I spend many days sitting at my desk just thinking, reading, writing and then thinking some more about survey method, instruments, data and analysis. It’s all great fun, because while I’m comfortable with qualitative, I’m also quantitative.

But after a solid day of switching from one spreadsheet to another (fisher socioeconomics and mobility preferences of SE DC), my mind is drifting off and I’ve randomly recalled quotes from Sir Arthur Conan Doyle’s Sherlock Holmes, on the subject of data, research and hypothesizing.

Holmes rather ingeniously contradicts at least some of our ideas of scientific method and hypothesis testing. This is hardly just Holmes being fanciful; he actually does a rather good job of showing us why we need to be careful about putting too much stock in our brilliant hypotheses.

It is a capital mistake to theorize before one has data.
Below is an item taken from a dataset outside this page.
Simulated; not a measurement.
{"formula": "Ba10MnRu4O20", "space_group": "I4/mmm", "property": "lattice thermal conductivity", "of": {"temperature_K": 300}, "method": {"name": "the phonons' Boltzmann equation with three-phonon, four-phonon and isotope scattering but none by electrons or spins, and wave-like tunnelling between branches, on forces from r²SCAN+U", "program": "The DFT code, phono3py 4.13 and FourPhonon 1.3, with our own scripts for the force constants", "known_error": "Our test against measurement left out runs that failed such a check."}, "notes": ["The crystal is taken as perfectly ordered, and any mixing of its elements on one kind of site, as in a solid solution, would usually lower the conductivity, and greatly if their masses differ widely.", "The forces are those of the ferromagnetic state that was calculated, at 0 K. Heat that the spins carry is left out, and so is their scattering of phonons. That scattering would lower the lattice's part, above all where the spins are disordered. In r²SCAN+U the crystal has no gap, or one of under 0.1 eV. Heat that electrons carry, which is most of a good metal's, is left out, and so is their scattering of phonons. In our test, InAs, InSb and black phosphorus, whose calculated gaps are under 0.1 eV, came within 13% of their measured conductivities. Cu, TiC and θ-TaN came within 15% of the lattice's part in published calculations that have that scattering, but W was 4 times as high. Al was about 2 to 3.5 times as high as published even without it. TiN, HfN, TaC and NbC, which were checked for their high values, were 4 to 9 times as high as published lattice parts.", "This cell is nearly made up of copies of a smaller one, whose branches it folds together, so tunnelling's share isn't settled. In our test, on structures that a learned potential relaxed and with its forces, practically pure MgO, Si and AlN in cells of 16 to 64 atoms got 11 to 25% less conductivity than in their own cells, and up to 22% of it counted as tunnelling, against under 1%.", "An element's sites are numbered in the order in which the structure lists them.", "The supercells' electrons are smeared by 0.2 eV, which weakens any anomaly that comes from the Fermi surface.", "Wavevectors q are in the reciprocal axes of the conventional cell.", "The remaining notes are on the crystal's structure and ground state.", "r²SCAN+U can choose the wrong magnetic order, or give one to a crystal that really has none."], "caution": "Some of these results are doubtful; see the notes after them.", "values": {"conductivity_W_per_m_K": null}, "structure": {"cell": {"a": 4.009, "c": 66.518}, "sites": [["Ba", "4e", 0, 0, 0.0692], ["Ba", "4e", 0, 0, 0.1283], ["Ba", "4e", 0, 0, 0.2711], ["Ba", "4e", 0, 0, 0.3293], ["Ba", "4e", 0, 0, 0.4727], ["Mn", "2a", 0, 0, 0], ["Ru", "4e", 0, 0, 0.1998], ["Ru", "4e", 0, 0, 0.4006], ["O", "4c", 0, 0.5, 0], ["O", "4e", 0, 0, 0.0298], ["O", "4e", 0, 0, 0.169], ["O", "4e", 0, 0, 0.2305], ["O", "4e", 0, 0, 0.3701], ["O", "4e", 0, 0, 0.4304], ["O", "8g", 0, 0.5, 0.0995], ["O", "8g", 0, 0.5, 0.1998]], "relaxed_in": "r²SCAN+U (U = 1.7 eV on Mn)", "starting_structure": "a guess, made by putting other elements into another crystal's structure, and relaxing or resizing it with learned potentials"}, "ground_state": {"method": "r²SCAN+U", "program": "dft", "energy_above_hull_meV_per_atom": 14, "magnetic_order": "ferromagnetic", "kind_of_order_is_decided_in_this_method": false}, "notes_on_the_results": {"notes": ["The conductivity isn't settled, since the fitted force constants miss the cubic forces by 25.1%, where the limit is 25%. That is a failure of the fit, which in a magnet or a metal can come of the electrons changing their state as the atoms move.", "The mesh of phonons is too coarse for it. The solution itself came to 4.83 W/(m K), as a mean over directions. That and the figures below may be far off, and count as no values. The force constants were fitted to the forces in 42 randomly displaced supercells, without the long-range forces of Born charges, which need a gap.", "By direction, the solution came to 4.59 W/(m K) in the plane of a and b, and 5.31 along c. These values by direction aren't settled, since the mesh of phonons is too coarse for them.", "The heat capacity is 2.34 MJ/(m³ K). In displacements as large as classical thermal motion's, the cubic forces are 18% of the harmonic ones. The strongest bonds set that figure, which says little of a loosely held atom. Over all the modes, most of which carry little heat, the phonons' widths are on average 2.8% of their frequencies. Four-phonon collisions make 4% of the scattering of those that carry the heat.", "Half of the heat is carried by phonons below 52 cm⁻¹, and nine tenths below 213, in a spectrum that reaches 592. Half is carried by free paths of over 29 nm, in modes that hold 0.82% of the heat capacity. Half is carried by phonons that are faster than 2.4 km/s, and half by those that live longer than 11 ps. These medians follow whichever modes still carry the heat, so more scattering can raise them.", "By frequency, in steps of 50 cm⁻¹ from zero, the shares of the heat are 49, 29, 5, 6, 3, 1 and 2%, with 4% above 350. By branch, counted from the lowest at each wavevector, the first 6 carry 19, 12, 9, 7, 4 and 4%, and the other 99 together 45%.", "These are the 8 modes with the largest shares of the heat on this mesh of 150 wavevectors, each with its number of equivalent wavevectors, its frequency, speed and lifetime, and their joint share: branch 1 at q = (1/5, 0, 1/3), ×8, 45 cm⁻¹, 2.9 km/s, 18 ps, 4.6%; branch 1 at q = (0, 0, 1/3), ×2, 4 cm⁻¹, 2.5 km/s, 2,500 ps, 4.0%; branch 2 at q = (0, 0, 1/3), ×2, 4 cm⁻¹, 2.5 km/s, 2,500 ps, 4.0%; branch 1 at q = (1/5, 0, 2/3), ×8, 46 cm⁻¹, 2.8 km/s, 14 ps, 2.9%; branch 1 at q = (1/5, 0, 0), ×4, 45 cm⁻¹, 3.0 km/s, 19 ps, 2.8%; branch 4 at q = (0, 0, 2/3), ×2, 16 cm⁻¹, 2.4 km/s, 180 ps, 2.6%; branch 3 at q = (0, 0, 2/3), ×2, 16 cm⁻¹, 2.4 km/s, 180 ps, 2.6%; branch 3 at q = (0, 0, 1/3), ×2, 9 cm⁻¹, 5.3 km/s, 320 ps, 2.3%. The modes nearest Γ also stand for the longer waves that the mesh misses, so their shares, and those of the lowest frequencies, depend on the mesh.", "It would be 4% higher without four-phonon scattering, 1% higher with one isotope of each element, and 2% lower by relaxation times, which treat every collision as resisting the flow. Tunnelling between modes gives 9% of it, or 0.44 W/(m K), which is left out of the shares of the heat above. Our own correction for the longest sound waves, which phono3py's mesh samples poorly, has taken 50% off the conductivity. In grains of 100 nm, whose walls scatter every phonon, it is 3.43 W/(m K), or 71% as much. That includes 0.44 W/(m K) of tunnelling, which was calculated again with the walls' scattering added to the modes' widths. Of the heat in those grains, tunnelling aside, half is carried below 75 cm⁻¹ and nine tenths below 250, and the lowest three branches carry 30%. Tunnelling isn't calculated again for the mean values without four-phonon scattering and with one isotope of each element, but is held at 0.44 W/(m K).", "By the fitted force constants, the lowest optical mode at Γ is 24 cm⁻¹, moving the atoms mostly perpendicular to c, with 61% of its kinetic energy on Ba (25% on Ba2 and 18% on Ba1), 24% on Ru (17% on Ru2) and 15% on O; and the lowest mode of the waves that double the cell, at the zone-boundary point q = (0, 0, 1), is 12 cm⁻¹, moving the atoms mostly perpendicular to c, with 62% of its kinetic energy on Ba (24% on Ba3 and 21% on Ba4), 23% on Ru (16% on Ru1) and 15% on O. Under 40 cm⁻¹ the fit can be off by tens of cm⁻¹, and can hide a weak instability. A mode can be low because its atoms are heavy, so these shares needn't show which atom is held most loosely.", "A separate calculation of its harmonic spectrum, by frozen waves, found no imaginary mode at its own wavevectors.", "The remaining notes are on the crystal's structure and ground state.", "The magnetic order is undecided, since the lowest states are too close to rank with confidence.", "The crystal comes out as a metal with its U, which suits insulators: a U favours moments, and an order of charges or orbitals that would open a gap can be missed.", "The ground state leaves out spin–orbit coupling, which is strong on Ru, and can change or remove the moments, and with them the order and any gap."]}, "run_times": {"this_property": ["Drawing of randomly displaced supercells: 3 s on 4 vCPUs (Intel Xeon).", "r²SCAN+U single point, 46 runs (spin-polarised): from 2.0 min (105 atoms, 15 k-points) to 10 min (175 atoms, 12 k-points) on 16 vCPUs, summing to 3.7 h.", "phono3py and FourPhonon, phonon Boltzmann transport with three-phonon scattering and randomly sampled four-phonon processes, after a fit of force constants to given forces (35 atoms, 150 three-phonon q-points): 19 min on 16 vCPUs (AMD EPYC).", "Together these used 64 vCPU-hours."]}}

Insensibly one begins to twist facts to suit theories, instead of theories to suit facts.
A Scandal in Bohemia

Our scientific method generally tells us that we should do the opposite. We should theorize and then design experiments or collect data to analyze/test our hypothesis. My master’s thesis, for example, examined a macroeconomic theory — of productivity conditioned upon physical and human capital — using socioeconomic census data of coastal fishers in India.

My own hypothesis, based on political economy/ecology literature, was that the basic elements of the production function theory were inadequate to explain poverty. I tested data and largely confirmed my hypothesis. Holmes suggests we do the opposite, on multiple occasions.

It is a capital mistake to theorise in advance of the facts.
The Adventure of the Second Stain

It is a capital mistake to theorize before you have all the evidence. It biases the judgment.
A Study in Scarlet

It seems that Holmes would advocate the kind of research that is castigated by some scientists as “data mining” or “data dredging.” Described negatively, data dredging involves looking at a whole range of statistics and picking obscure ones to form a thin hypothesis about any observed patterns and relationships. I suspect that some folks who dismiss statistical analysis (“Anyone can say anything with statistics”) may be thinking of data mining. More generously described, however, data dredging is simply post-hoc analysis or looking at data after the fact for trends or patterns that were unknown or inconceivable prior to the experiment/data collection.

The critical view has some merit; the more one looks at the data, the more one finds connections that may have no logic or good theoretical basis; in short, one may find trends that just don’t make sense and may only be artifacts of the data rather than descriptions of reality.

However, hypothesis-experiment designs can also be as flawed. They rely on the researcher’s own judgment to get the conditions/variables of the experiment/observation right. One might incorrectly reject the null hypothesis (Type I error) if, for example, the variables or purported causal chain of the hypothesis don’t actually relate but instead happen to proxy a real-but-untested relationship; at the same time, one might incorrectly confirm the null hypothesis (Type II error) if the proper model isn’t specified in, say, a regression.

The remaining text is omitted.